I agree with Qiaochu; there can't be a similar trick in this case. You can't profit from multiplying by common factors because in this case all solutions can be reduced to coprime solutions.

To see this, consider the number of factors of an arbitrary prime $p$ in the equation. We must have

$$rp^{6k}+sp^{10l}=tp^{15m}$$

with $p \nmid r,s,t$. The lowest two powers of $p$ must coincide, since otherwise we could divide through by the lowest and the remaining equation couldn't be fulfilled mod $p$. So we can divide through by this common lowest power of $p$ and leave a power of $p$ in only one of the terms. But since the factors $6$, $10$ and $15$ are such that the least common multiple of each pair is a multiple of the third, dividing through by a multiple of that least common multiple will just substract a multiple of the third factor in the exponent of the third term, still leaving a multiple of that factor. It follows that we could have divided each of the numbers by an appropriate power of $p$ to begin with, leaving a power of $p$ in only one of the three. Doing this for all primes, we can reduce all solutions to coprime solutions.

I claim that a trick of this kind doesn't exist in this case.
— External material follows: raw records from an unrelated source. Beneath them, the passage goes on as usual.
{"formula": "Ga3Al2N2Sb3", "sg": "Cm", "case": "(010) surface, 5.7 Å film", "xc": "r²SCAN", "electron affinity [eV]": 4.31}
{"formula": "Li2PtF6", "sg": "P42/mnm", "case": "(100) surface, 4.6 Å film", "xc": "mTASK", "electron affinity [eV]": 6.45}
{"formula": "VMoF₆", "sg": "R3̄, rhombohedral", "case": "(101̄0) surface plane, 4.5-Å-thick slab", "xc": "r²SCAN", "electron affinity [eV]": 5.98}
{"formula": "In₅N₃P₂", "sg": "R3m, rhombohedral", "case": "(112̄0) surface plane, 7.5-Å-thick slab", "xc": "optPBE-vdW", "electron affinity [eV]": 4.82}
{"formula": "Pb2CdO2I2", "case": "sheet", "xc": "r²SCAN", "electron affinity [eV]": 2.92}
{"formula": "ordered Sn₀.₅Ge₀.₅O₂", "sg": "I4₁md, tetragonal", "case": "(110) surface plane, 9.2-Å-thick slab", "xc": "HISS", "electron affinity [eV]": 5.50}
{"formula": "CdSnAsSb", "sg": "Cc, monoclinic", "case": "(010) surface plane, 13.4-Å-thick slab", "xc": "HSEsol", "electron affinity [eV]": 4.21}
{"formula": "SrHOI", "sg": "Pnma", "case": "(010) surface, 8.4 Å film", "xc": "r2SCAN+D3(BJ)", "electron affinity [eV]": 1.39}
{"formula": "Cs₂SnCl₂At₂", "sg": "I4/mmm, tetragonal", "case": "(100) surface plane, 11.1-Å-thick slab", "xc": "GGA-PBEsol", "electron affinity [eV]": 2.96}
{"formula": "α-quartz SiO₂", "sg": "P3₂21, trigonal", "case": "(0001) surface plane, 9.1-Å-thick slab", "xc": "GGA-PBEsol", "electron affinity [eV]": 4.69, "measured": "SiO2 (phase not stated): electron affinity = 0.9 eV"}
{"formula": "MgHfNi₂Bi₂", "sg": "I4̄2d, tetragonal", "case": "(110) surface plane, 4.4-Å-thick slab", "xc": "optB88-vdW", "electron affinity [eV]": 3.66}
{"formula": "CsKCd2P2", "sg": "P-3m1", "case": "(11-20) surface, 8.8 Å film", "xc": "DFT-LDA", "electron affinity [eV]": 2.80}
{"formula": "RbAuSeS₂", "sg": "C2/c, monoclinic", "case": "(010) surface plane, 12.4-Å-thick slab", "xc": "DFT-LDA", "electron affinity [eV]": 2.73}
{"formula": "Al₂GaPAs₂", "sg": "Imm2, orthorhombic", "case": "(010) surface plane, 11.9-Å-thick slab", "xc": "revTPSS", "electron affinity [eV]": 4.21}
{"formula": "SiS₂", "case": "(010)-oriented slab, thickness: approx. 12 Å", "xc": "TASK", "electron affinity [eV]": 3.62}
{"formula": "ordered Ga₀.₂₅Al₀.₇₅P₀.₅Sb₀.₅", "sg": "Cm, monoclinic", "case": "(010) surface plane, 4.1-Å-thick slab", "xc": "HISS", "electron affinity [eV]": 3.54}
{"formula": "TiSnS₃Se", "case": "neutral V_{S} (site 4 of 6) in a sheet, supercell size: 36 atoms", "xc": "GAM", "remark": "doubtful", "electron affinity [eV]": 5.33}
{"formula": "InAl3P4", "sg": "Cm", "case": "(010) surface, 7.9 Å film", "xc": "r²SCAN", "electron affinity [eV]": 3.67}
{"formula": "BaCaGe", "sg": "Pnma", "case": "(100) surface, 4.2 Å film", "xc": "r²SCAN", "electron affinity [eV]": 1.91}
{"formula": "B₂PSb", "sg": "R3m, rhombohedral", "case": "(112̄0) surface plane, 8.6-Å-thick slab", "xc": "GGA-PBEsol", "electron affinity [eV]": 4.81}
{"formula": "B₅P₂AsSb₂", "sg": "C2, monoclinic", "case": "(100) surface plane, 15.3-Å-thick slab", "xc": "SG4", "electron affinity [eV]": 4.41}
{"formula": "YHOSe", "sg": "P21/m", "case": "(010) surface, 11.8 Å film", "xc": "GGA-PBEsol", "electron affinity [eV]": 2.56}
{"formula": "Li₃ClI₂", "sg": "Imm2, orthorhombic", "case": "(100) surface plane, 8.6-Å-thick slab", "xc": "HSE", "electron affinity [eV]": 1.71}
{"formula": "H₃OBr", "sg": "R3m, rhombohedral", "case": "two-dimensional crystal, 3 monolayers", "xc": "r2SCAN+rVV10", "remark": "doubtful", "electron affinity [eV]": 3.19}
At the r²SCAN+rVV10 level, Cd2Ge2As3P (C2) shows a minimum anti-site pair energy of 1.31 eV.
At the DFT-r2SCAN level, tetragonal scheelite BiVO4 (I41/a) shows a minimum anti-site pair energy of 2.56 eV.
At the DFT-r2SCAN level, orthorhombic LiMgN shows a minimum anti-site pair energy of 0.53 eV.
At the r²SCAN+U level, Mn2Ge3O8 (C2/m) shows a minimum anti-site pair energy of 2.85 eV.
At the DFT-r2SCAN level, AgRuTe4 (P2/m) (elements: metals) (remark: another defect is cheaper) shows a minimum anti-site pair energy of 1.28 eV.
At the DFT-HSE06 level, Ag2BeGeS4 (I-4) shows a minimum anti-site pair energy of 1.19 eV.
At the r²SCAN+rVV10 level, Mg2ZnTe3 (Cc) shows a minimum anti-site pair energy of 0.01 eV.
At the DFT-r2SCAN level, NiWO4 (P2/c) (elements: metals) shows a minimum anti-site pair energy of 4.34 eV.
At the DFT-r2SCAN level, Ti2Co3Pt3 (Pmmm) (elements: metals) shows a minimum anti-site pair energy of -0.06 eV.
According to DFT-r2SCAN, Mn6AlGe (Cmmm) (elements: metals) has a minimum anti-site pair energy of -0.04 eV.
According to DFT-r2SCAN, FeTiTaO6 (P4_2nm) has a minimum anti-site pair energy of 0.06 eV.
At the DFT-r2SCAN level, CoSn3 (I41/acd) shows a minimum anti-site pair energy of 2.13 eV.
At the r²SCAN+rVV10 level, Sc7Au2Te2 (Imm2) shows a minimum anti-site pair energy of 1.30 eV.
According to DFT-r2SCAN, MnFeGa (Pnma) has a minimum anti-site pair energy of 0.30 eV.
According to DFT-r2SCAN, VFe6Ge (P4/mmm) (elements: metals) has a minimum anti-site pair energy of 0.65 eV.
At the r²SCAN+rVV10 level, RaCu (P6_3/mmc) (remark: another defect is cheaper) shows a minimum anti-site pair energy of 3.29 eV.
Simulation summary

r²SCAN-L gives the scandium niobium bismuth arsenide Sc₄Nb₄BiAs₃ [Amm2] (remark: doubtful: it includes the strain energy of another functional's geometry) an enthalpy of mixing ΔH_mix from the I4/mmm end members ScNbBi and ScNbAs of 41.24 meV atom⁻¹.
r²SCAN-L predicts that the scandium niobium bismuth arsenide Sc₂Nb₂BiAs [Cmcm] (remark: doubtful: it includes the strain energy of another functional's geometry) has an enthalpy of mixing ΔH_mix from the I4/mmm end members ScNbBi and ScNbAs of 58.56 meV atom⁻¹.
DFT results

At the r2SCAN meta-GGA level, SrB2C2 (I4/mcm) shows a static relative permittivity of 17.8.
Calculated properties

formula	symmetry	system	measured	theory	remark	result
ordered MnS$_{0.5}$Se$_{0.5}$	R-3m	neutral sulfur-on-selenium antisite (SSe), 28-atom simulation cell	-	DFT-PBEsol	-	calculated widest gap near the Fermi level 0.300 eV; calculated gap between filled and empty levels 0.300 eV
rutile MgF$_{2}$(001) surface	P4$_{2}$/mnm	thickness t = 4.6 Å	-	HSE06+D3(BJ)	-	ionization energy 9.18 eV
PtPb$_{4}$	P4/nbm	-	-	DFT-PBEsol	-	density of states within about 0.2 eV of the Fermi level 0.502 states/eV per atom
ThOs$_{2}$B$_{2}$	Fddd	substitutional lanthanum on the thorium site (LaTh), substitution level 1/6	-	DFT-r2SCAN	-	lattice constant a 6.596 Å; lattice constant b 9.089 Å; lattice constant c 10.14 Å; mean distance from the doped site to its 10 nearest neighbours 3.037 Å; change in volume per atom 0.232 %
TaMoSe$_{2}$Te$_{2}$	P3m1	substitutional iodine on the tellurium site (ITe) (next to 3 Ta), substitution level 1/8	-	r2SCAN+D3(BJ)	-	density of states within about 0.4 eV of the Fermi level 0.243 states/eV per atom
ordered In$_{0.5}$Ga$_{0.5}$Se$_{0.5}$Te$_{0.5}$	P3m1	sheet, number of layers: 4	-	HSE06@PBE	-	calculated smallest direct gap 0.843 eV
TaWS$_{2}$Se$_{2}$	P3m1	neutral tantalum vacancy (VTa), 24-atom simulation cell	-	rev-vdW-DF2	-	density of states within about 0.4 eV of the Fermi level 0.207 states/eV per atom
Rb$_{2}$Pd$_{3}$Se$_{4}$(010) surface	Fddd	thickness t = 8.5 Å	-	DFT-r2SCAN	-	mean distance to the nearest neighbour 2.660 Å; distance between the film's outermost nuclei 6.983 Å; shortest distance between two atoms 2.372 Å
γ-MoC(11-20) surface	-	thickness t = 4.4 Å	-	DFT-r2SCAN	-	surface energy 3.59 J/m²
CdGeP$_{2}$ chalcopyrite(110) surface	-	thickness t = 6.1 Å	-	DFT-r2SCAN	-	surface energy 0.75 J/m²
CsRbSnF6	P3m1	(11-20) surface, 12.4 Å film	-	DFT-PBE	-	electron affinity 2.83 eV
CsBiF$_{6}$(11-20) surface	R-3	thickness t = 4.0 Å	-	HSE06@PBE	-	calculated band gap 5.68 eV
AuCuSn2	Imm2	(010) surface, 5.3 Å film	-	DFT (LDA)	-	density of states within about 0.2 eV of the Fermi level 0.596 states/eV per atom
ordered Sn$_{0.5}$Ge$_{0.5}$Bi$_{2}$Te$_{4}$	C2/m	sheet, number of layers: 2	-	rev-vdW-DF2	-	hole mass (harmonic mean over directions) 0.313 m_e
CuGaOS	P3m1	(11-20) surface, 3.5 Å film	-	DFT-PBEsol	-	mean distance to the nearest neighbour 2.004 Å; distance between the film's outermost nuclei 2.915 Å; shortest distance between two atoms 1.829 Å
pyrite CoS$_{2}$	-	-	ordered moment = 0.9 μB (pyrite type, for Co, neutron diffraction and NMR)	RPBE	-	density of states within about 0.4 eV of the Fermi level 0.501 states/eV per atom; spin polarisation near the Fermi level 40.63 %; largest spin moment on one atom 0.793 μB
Be$_{3}$Mn(111) surface	Pm-3m	thickness t = 9.3 Å	-	MACE-MPA-0 (machine-learned potential)	-	surface energy 2.24 J/m²
Rh$_{2}$Bi	Fm-3m	-	-	rev-vdW-DF2	-	density of states within about 0.4 eV of the Fermi level 0.507 states/eV per atom
ordered Sn$_{0.2}$Si$_{0.3}$Ge$_{0.5}$	C2	-	-	DFT-PBEsol	-	mean distance from Sn to its 4 nearest neighbours 2.627 Å
ordered PbW$_{0.5}$Mo$_{0.5}$O$_{4}$	C2	-	-	AM05	-	calculated widest gap near the Fermi level 2.984 eV; calculated gap between filled and empty levels 2.984 eV
NaAlSi(100) surface	P4/nmm	thickness t = 4.1 Å	-	DFT-r2SCAN	-	ionization energy 3.26 eV
Sn$_{4}$P$_{3}$(10-11) surface	R-3m	thickness t = 6.9 Å	-	DFT-PBE	doubtful	density of states within about 0.2 eV of the Fermi level 0.290 states/eV per atom
YScAlN$_{3}$	P3m1	neutral aluminum-on-yttrium antisite (AlY), vs. pure elements, 24 atoms/cell	-	DFT (LDA)	doubtful: it includes the strain energy of another functional's geometry	formation energy 1.97 eV
CdZn2S3	I-4m2	In substituting for Cd, 1 in 5	-	PBE+D3	-	calculated widest gap near the Fermi level 1.544 eV; calculated gap between filled and empty levels 0.000 eV
WZ InAs(10-10) surface	-	thickness t = 3.7 Å	InAs (F-43m): surface energy = 0.43 J/m² (single crystal, (110) face, indentation)	DFT-PBEsol	-	surface energy 0.42 J/m²
MoReS2Se2	Cm	-	-	PBE+D3(BJ)	-	formation energy -0.57 eV per atom
BiSbTe$_{3}$	C2/m	neutral tellurium-on-antimony antisite (TeSb), 30-atom simulation cell	-	PBEsol+D3(BJ)	-	calculated gap between filled and empty levels 0.000 eV
ordered In$_{0.8}$Ga$_{0.2}$As$_{0.4}$Sb$_{0.6}$	Cm	substitutional aluminum on the indium site (AlIn) (site 3 of 4), substitution level 1/12	-	PET-MAD-S 1.6+D3(BJ) (machine-learned potential)	-	substitution energy -0.16 eV
CdAlGaTe$_{4}$	I-4	-	-	MS2	-	formation energy -0.42 eV per atom
Hg$_{3}$Te$_{2}$Br$_{2}$	I2$_{1}$3	-	band gap = 2.7 eV (cubic)	DFT (LDA)	-	calculated widest gap near the Fermi level 1.715 eV; calculated gap between filled and empty levels 1.715 eV
CoAg	P-6m2	-	-	DFT-PBE	-	density of states within about 0.2 eV of the Fermi level 0.985 states/eV per atom; mean Fermi velocity 3.411 10⁵ m/s; spin polarisation near the Fermi level -69.75 %; largest spin moment on one atom 1.843 μB
NaCl-type SnSe(110) surface	-	thickness t = 4.2 Å	-	PET-OMAD-S (machine-learned potential)	-	surface energy 0.23 J/m²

As evidence, observe that the equation has no solutions for which $31 \nmid xy$. To see this, note that

$$x^6 \equiv 0, 1, 2, 4, 8, 16 \bmod 31$$ $$y^{10} \equiv 0, 1, 5, 25 \bmod 31$$ $$z^{15} \equiv 0, 1, 30 \bmod 31.$$

But any reasonable perturbation of this trick that I can think of would allow you to write down a solution in which $x, y, z$ are all coprime to $31$.